Villainous Company On The Imperial Court

Cassandra of Villainous Company fisks Ginsburg's and O'Connor's complaints about criticism of the Supreme Court. It's an important, thorough and impassioned fisk that deserves to be reread over and over again. It's a royal fisk, a noble fisk, a profoundly relevant fisk. We are being treated to a constant barrage of criticism of the Executive, but we don't seem to spend much time contemplating the constitutional failures of Congress or the Supreme Court. The Constitutional stool has three legs, you know.

To me, the most important element in the Royal Fisk is this reminder:
American Bar Association President Michael Greco asked Ginsburg what lawyers could do. She said attorneys can speak up and "say these efforts are wrong." Judges, she said, cannot lobby on their own behalf.
Let us not forget that Justices of the Supreme Court are human beings, and lawyers who must argue cases before them are as well. Isn't this just a wee bit coercive?

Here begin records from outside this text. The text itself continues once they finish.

Simulation summary

crystal; case; theory; remark; result
zinc-blende GaAs; point defect Bi_Ga, neutral, defect concentration 1 × 10²⁰ cm⁻³; PBEsol (partly with r2SCAN force constants) + T-matrix and Boltzmann transport; "the same calculation in r2SCAN missed its lab check; from a small supercell, whose images affect the defect strongly"; "lattice thermal conductivity at 300 K (with only the defect's mass change) 21.4 W/(m K); lattice thermal conductivity at 300 K (with only the defect's force-constant change) 18.9 W/(m K)"
MoI on the (110) surface of molybdenum precovered with 10.7 nitrogen atoms per nm²; surface cell area 1.12 nm²; RPBE//rev-vdW-DF2; "the same calculation in rev-vdW-DF2 missed its lab check on clean surfaces; the layer rearranges into a lower form than its reference"; formation energy (against Mo(s), HI(g) and H2(g)) -1.91 eV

- freestanding (011)-oriented ZrO<sub>2</sub> thin film 8 cation layers thick, cut from the ferroelectric orthorhombic Pca2_1 phase, polar along c, each face carrying 1 H<sub>2</sub>O per 38 Å² surface cell: r2SCAN+rVV10 (remark: not checked against measurements; it may have no barrier to the lower form; only metastable) effective CN in cation plane 1, counted from the surface toward which the polarization points 5.8, effective CN in cation plane 2, counted from the surface toward which the polarization points 6.9, effective CN in cation plane 3, counted from the surface toward which the polarization points 6.3, effective CN in cation plane 4, counted from the surface toward which the polarization points 6.4, effective CN in cation plane 5, counted from the surface toward which the polarization points 6.3, effective CN in cation plane 6, counted from the surface toward which the polarization points 6.6
- freestanding (100)-oriented tetragonal Hf<sub>0.5</sub>Zr<sub>0.5</sub>O<sub>2</sub> (P42/nmc) thin film with a thickness of 8 cation layers, Miller indices referred to a 3.6 × 3.6 × 5.2 Å cell, alternating Hf and Zr planes, under -3% biaxial strain, clean surfaces: r2SCAN+rVV10 (remark: not checked against measurements; the film left that phase as it relaxed, and what it became depends on the search) effective coordination number in cation layer 1, counted from the surface with the higher vacuum level 5.4, effective coordination number in cation layer 2, counted from the surface with the higher vacuum level 6.5, effective coordination number in cation layer 3, counted from the surface with the higher vacuum level 6.6, effective coordination number in cation layer 4, counted from the surface with the higher vacuum level 6.6, effective coordination number in cation layer 5, counted from the surface with the higher vacuum level 6.6, effective coordination number in cation layer 6, counted from the surface with the higher vacuum level 6.7
- a free-standing (111) film of 5 cation layers cut from rhombohedral (R3) HfO2, indexed on a 5.1 × 5.1 × 5.1 Å cell, 1×2 cell, with 1 × (O²⁻ added on the positive face and O²⁻ taken off on the negative face) per 88 Å² cell, faces named by its polarization as cut: r2SCAN+rVV10 (remark: not checked against measurements; the film left that phase as it relaxed, and what it became depends on the search) effective CN in cation plane 1, counted from the surface toward which the polarization points 5.7, effective CN in cation plane 2, counted from the surface toward which the polarization points 6.8, effective CN in cation plane 3, counted from the surface toward which the polarization points 6.8, effective CN in cation plane 4, counted from the surface toward which the polarization points 6.8, effective CN in cation plane 5, counted from the surface toward which the polarization points 5.7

Simulation summary

crystal; symmetry; theory; crystallographic density D_x [g cm⁻³]; energy above the convex hull of competing phases [meV per atom]; atomization energy per atom [eV per atom]
radium barium oxide Ra3BaO4; P-6m2, hexagonal; r²SCAN; 8.07; 18; 4.78
glaserite-type V2YK3O8; -; r²SCAN; 3.17; 6; 5.57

## a free-standing (101) film of 6 cation layers cut from tetragonal (P42/nmc) ZrO2, indexed on a 3.6 × 3.6 × 5.2 Å cell, bare, doped with 2 Al for Zr and 1 O vacancy per 45 Å² cell, dopants in the outermost cation layer
r²SCAN+rVV10 results
remark: not checked against measurements
site-averaged aluminum effective coordination number: 4.35
avg. bond length (Al): 1.825 Å
mean Bader charge q_B of aluminum: 2.48 e
minimum Al–Al separation: 2.81 Å
smallest separation between aluminum and a vacant oxygen site: 2.59 Å
mean change in the vectors of bonds distant from the dopant sites: 0.03 Å

## adsorbed SiIN(CH3)2 on Si–Ti-terminated C54-TiSi2(131) (lattice constants ordered a < b < c)
rev-vdW-DF2 results
remark: this method missed its lab check; a bond is so stretched that an adsorbate may be little more than its pieces; some starts fell apart, so it may be short-lived
E_f vs. CH4(g), NH3(g), SiH4(g), HI(g) and H2(g): -1.93 eV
{"formula": "AlHTe", "sg": "Pnma", "xc": "r2SCAN+rVV10", "calculated E_g [eV]": 2.43}
{"formula": "PtO(SeO4)", "sg": "P-1, no. 2", "xc": "r2SCAN+rVV10", "calculated E_g [eV]": 1.12}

Within DFT-LDA, trigonal Cu2Ga2S3Te [P3m1] is found to have an average DOS within approximately ±0.2 eV of the Fermi level of 0.262 states/eV per atom.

{"formula": "Li2ZnGeTe4", "sg": "I-4", "xc": "r²SCAN", "remark": "without LO-TO splitting", "top zone-centre optical mode [cm⁻¹]": 332}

One of the issues drawing the unseemly fire of the Supreme Wenches was the issue of citing foreign law as precedent or a guideline. It ought to be obvious that such a deed is profoundly undemocratic, surely? Since Americans do not have any influence on foreign law, use of foreign law completely violates the spirit and intent of the Constitution, correct?

Let's not forget that the Constitution of the United States was revolutionary in the extreme when ratified. We are not merely a state in a broader western nation. We are unique and will sometimes require unique laws.


Comments:
Well said, and it would be relevant IF Amerikkka could crawl into a time machine and return to the daze of isolationism, which didn't work then and sure as hell won't work now in this age of globalism.

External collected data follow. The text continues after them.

Computed values

potassium gallium disulfide [I4̄2d, no. 122] (gap: HSE06, wavelength: 1064, thickness: 500) was studied in PBE with independent particles and HSE06's gap, at 1064 nm, where its refractive index at 1064 nm, if that lies below the direct gap equals 2.15 and its birefringence at 1064 nm, if that lies below the direct gap equals 0.110.
Within r2SCAN with independent particles and HSE06's gap, at 1064 nm, Ba₂SrNbO₅(OH) [P1, no. 1] (gap: HSE06, wavelength: 1064, thickness: 500) is found to have a refractive index at 1064 nm, if that lies below the direct gap of 1.95 and a birefringence at 1064 nm, if that lies below the direct gap of 0.066.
Computed values

a-InGaZnO4 (low density, 4.75 g/cc), O atom (neighbours Ga at 1.83 Å (which has 4 O), In at 2.14 Å (6 O), In at 2.14 Å (5 O)), pristine, quenched model 2, 1 eV broadening, energies calibrated against the measured ZnO peak / r²SCAN with half a core hole (remark: not checked against measurements; a learned potential made the glass) / O K-edge absorption intensity at the top of peak 1 of 3 (as a cross section): 1.05 Mb / O K-edge absorption cross section at the 2nd of 3 peaks: 0.90 Mb / O K-edge absorption cross section at the 3rd of 3 peaks: 0.71 Mb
Calculated properties

Crystal & Symmetry & System & Functional & IP [eV] \\
\hline
orthorhombic TiSiO$_{4}$(100) slab & Cmmm, No. 65 & 15.7 Å thick layer & r²SCAN & 7.8 \\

First-principles data

With HSE06 hybrid DFT, we obtain for Th3P4-type Np3As4 (I-43d) a mean density of states in a window of roughly ±0.4 eV centred on EF of 0.181 states/eV per atom, a spin polarisation near the Fermi level of 49.13 % and a maximum site-projected spin moment of 3.020 Bohr magnetons. When it is measured, the ordered moment is 1.7 μB (for Np, 0 K, Mössbauer spectroscopy).

Calculations on the As_S defect in Hf₂SSe₃ (P2/m, #10) (on 1 of 4 sublattice sites) with HSE06+D3(BJ) yield a theoretical largest Eg near the Fermi energy of 0.369 eV and a theoretical energy gap between occupied and unoccupied states of 0.000 eV. When undoped Hf2SSe3 (alloy, P-3m1) is measured, the band gap is 1.35 eV (300 K, optical absorption edge).

With mBEEF, we obtain for intermetallic CaZn₂GaAl (Imm2, #44) (remark: doubtful: it includes the strain energy of another functional's geometry) an E_form of -0.36 eV per atom.

Calculations on intermetallic V₃Pt₅ (Amm2, #38) with MACE-MPA-0 (machine-learned potential) yield an E_form of -0.48 eV per atom.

Nb5Al2C3 in R-3m / r2SCAN / imaginary part of the dielectric constant due to interband transitions at 3 eV: 19 / imaginary part of the dielectric constant due to interband transitions at 5 eV: 11
O₂Sr in I4/mmm / r2SCAN / mean Bader charge on strontium atoms: 1.64 e / mean Bader charge on oxygen atoms: -0.82 e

Q: What does DFT (r2SCAN) give for Mg3Pd2Cu [P4/mmm]?
A: The ⟨V_Bader⟩(Mg) is 5.6 Å³, the ⟨V_Bader⟩(Pd) is 26.3 Å³ and the ⟨V_Bader⟩(Cu) is 23.8 Å³.

Task: estimate the DFT (r2SCAN) result for Ta5Nb [Cmmm].
Answer: ⟨V_Bader⟩(Ta) 18.3 Å³ and ⟨V_Bader⟩(Nb) 16.8 Å³

Task: estimate the DFT (r2SCAN) result for Y2Cu3Zn4 [Fmmm, #69].
Answer: ⟨V_Bader⟩(Y) 15.6 Å³, ⟨V_Bader⟩(Cu) 15.3 Å³ and ⟨V_Bader⟩(Zn) 17.9 Å³

Task: estimate the r2SCAN+rVV10 result for Ba3Te2 [R-3m, #166].
Answer: ⟨V_Bader⟩(Ba) 43.7 Å³ and ⟨V_Bader⟩(Te) 56.6 Å³

Task: estimate the r2SCAN+U+rVV10 result for FrCoCl3 [P63/mmc, #194].
Answer: ⟨V_Bader⟩(Fr) 39.9 Å³, ⟨V_Bader⟩(Co) 10.4 Å³ and ⟨V_Bader⟩(Cl) 28.7 Å³

Q: What does r2SCAN+U+rVV10 give for Ba2NiBr6 [P21/c]?
A: The ⟨V_Bader⟩(Ba) is 26.8 Å³, the ⟨V_Bader⟩(Ni) is 11.3 Å³ and the ⟨V_Bader⟩(Br) is 35.4 Å³.

Task: estimate the r2SCAN+U result for NaLiUI6 [P-31c, #163].
Answer: ⟨V_Bader⟩(Na) 10.8 Å³, ⟨V_Bader⟩(Li) 4.3 Å³, ⟨V_Bader⟩(U) 22.0 Å³ and ⟨V_Bader⟩(I) 53.2 Å³

Task: estimate the DFT (r2SCAN) result for Sr3Zn3Ga [C2/m, #12].
Answer: ⟨V_Bader⟩(Sr) 22.9 Å³, ⟨V_Bader⟩(Zn) 32.5 Å³ and ⟨V_Bader⟩(Ga) 28.9 Å³

Task: estimate the DFT (r2SCAN) result for Sr6Ge5N2 [Pmmn, #59].
Answer: ⟨V_Bader⟩(Sr) 20.7 Å³, ⟨V_Bader⟩(Ge) 33.1 Å³ and ⟨V_Bader⟩(N) 20.0 Å³

Task: estimate the DFT (r2SCAN) result for Ag3(PO4)2 [P21/c].
Answer: ⟨V_Bader⟩(Ag) 16.3 Å³, ⟨V_Bader⟩(P) 2.9 Å³ and ⟨V_Bader⟩(O) 14.3 Å³

Task: estimate the DFT (r2SCAN) result for La3Ru2Ga3 [C2/m, #12].
Answer: ⟨V_Bader⟩(La) 23.5 Å³, ⟨V_Bader⟩(Ru) 21.4 Å³ and ⟨V_Bader⟩(Ga) 24.7 Å³

Q: What does DFT (r2SCAN) give for SrPd7Sn2P2 [C2/m, #12]?
A: The ⟨V_Bader⟩(Sr) is 19.1 Å³, the ⟨V_Bader⟩(Pd) is 19.6 Å³, the ⟨V_Bader⟩(Sn) is 19.6 Å³ and the ⟨V_Bader⟩(P) is 15.8 Å³.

First-principles data

Cu₃RhCo₂Al₆ intermetallic (Cmmm, no. 65) | DFT-PBEsol | ΔHf -0.5 eV per atom
cadmium zinc oxide (CdZnO₂) (P3m1, no. 156), N_O (next to 4 Zn), 1 in 16 | DFT (r2SCAN) | lattice constant a 3.388 Å | length of lattice vector c 11.31 Å | ⟨d⟩ from the doped site to its 4 NNs 1.985 Å | ΔV/V (per-atom volumes) -0.088 %
scandium indium nitride (Sc₅InN₆) (Cmmm, no. 65), (010)-oriented surface, 13.7 Å film | DFT-PBE | electron affinity χ 3.5 eV
alpha-cobalt (P6₃/mmc, no. 194), Zn_Co, 2.78% Zn | DFT-PBEsol | lattice constant a 2.461 Å | length of lattice vector c 3.980 Å | ⟨d⟩ from the doped site to its 12 NNs 2.484 Å | ΔV/V (per-atom volumes) 0.576 %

Computed values

Q: What does DFT-r2SCAN give for Nb6Cr2Sn (space group Imm2)?
A: The atomic volume is 16.9 Å³/atom.

Q: What does MACE-MPA-0 (machine-learned potential) give for CdSn3Se4 (space group R-3m) (R3m order with 25% unlike pairs)?
A: The atomic volume is 26.7 Å³/atom.

Task: estimate the DFT-PBEsol result for Co2RhAl4 (space group R-3m).
Answer: atomic volume 13.2 Å³/atom

Task: estimate the PET-OMAD-S (machine-learned potential) result for ScTaBi (space group I4/mmm).
Answer: atomic volume 21.6 Å³/atom

Task: estimate the PET-OMAD-S (machine-learned potential) result for SrAg2GeS2Se2 (space group P21212).
Answer: atomic volume 23.3 Å³/atom

Task: estimate the MACE-MPA-0 (machine-learned potential) result for FeCoPtPd (space group Pmmm).
Answer: atomic volume 13.8 Å³/atom

Q: What does PET-MAD-S 1.6 (machine-learned potential) give for Nb5Ag3 (space group Cmm2)?
A: The atomic volume is 17.8 Å³/atom.

Q: What does DFT (LDA) give for TiCo5 (space group F-43m)?
A: The atomic volume is 11.0 Å³/atom.

Q: What does DFT-HSE06 give for Nb2Al (space group I4/mmm)?
A: The atomic volume is 17.3 Å³/atom.

Task: estimate the DFT-PBEsol result for anti-La2O3-type Mg3N2 (under biaxial strain of +3% in the (11-20) plane).
Answer: atomic volume 12.0 Å³/atom

Q: What does DFT (LDA) give for HgSn2Se3 (space group I4/mmm)?
A: The atomic volume is 24.3 Å³/atom.

Q: What does DFT (LDA) give for Ag3Cu2NiSn2 (space group R3m) (4 GPa)?
A: The atomic volume is 15.0 Å³/atom.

But maybe you're a Luddite?
 
EminemsRevenge - no, I'm not a Luddite. I remain for democratic innovation in other nations as well as ours.

But look at the difference in our laws. US-style freedom of religion and even of speech isn't the law of the land in most EU nations. I don't expect them to change their laws to fit ours, and I don't think we should change ours to fit theirs.

The Netherlands, for example, funds religious schools. Germany and the UK have religious classes in their schools. France, I believe, outlaws Scientology. I doubt Swedish-style socialism would work for the US, because of the much greater number of immigrants to the US. It doesn't mean that the Swedes can't make their system work given their unique society (although socialism does seem to be causing some trouble with assimilating immigrants in some European countries).

The best laws evolve to fit the needs of the particular society. Certainly laws reach for ideals, but they must be pragmatically functional as well.

Making rulings on US constitutional issues based on the laws of other countries is a very dangerous practice which subverts the basic concept of constitutional law entirely.

It's not as if we all started at the same place and then diverged. We started from different places, and in some ways we have converged - in others we have continued to diverge. I have no problem with the Supreme Court looking at the change in laws in various US states to see what the sense of "cruel and unusual" might be today.

But the Swedish concept of "cruel and unusual" is not relevant. Using the same logic would throw out many of our criminal penalties, which tend to be far more harsh than most European penalties. Perhaps you feel that would be appropriate, but the point is not what I feel is appropriate, or what you feel is appropriate, but what the majority of the US population deems appropriate. If that changes, then the basis of our democratic republic has changed in a very material and basic way.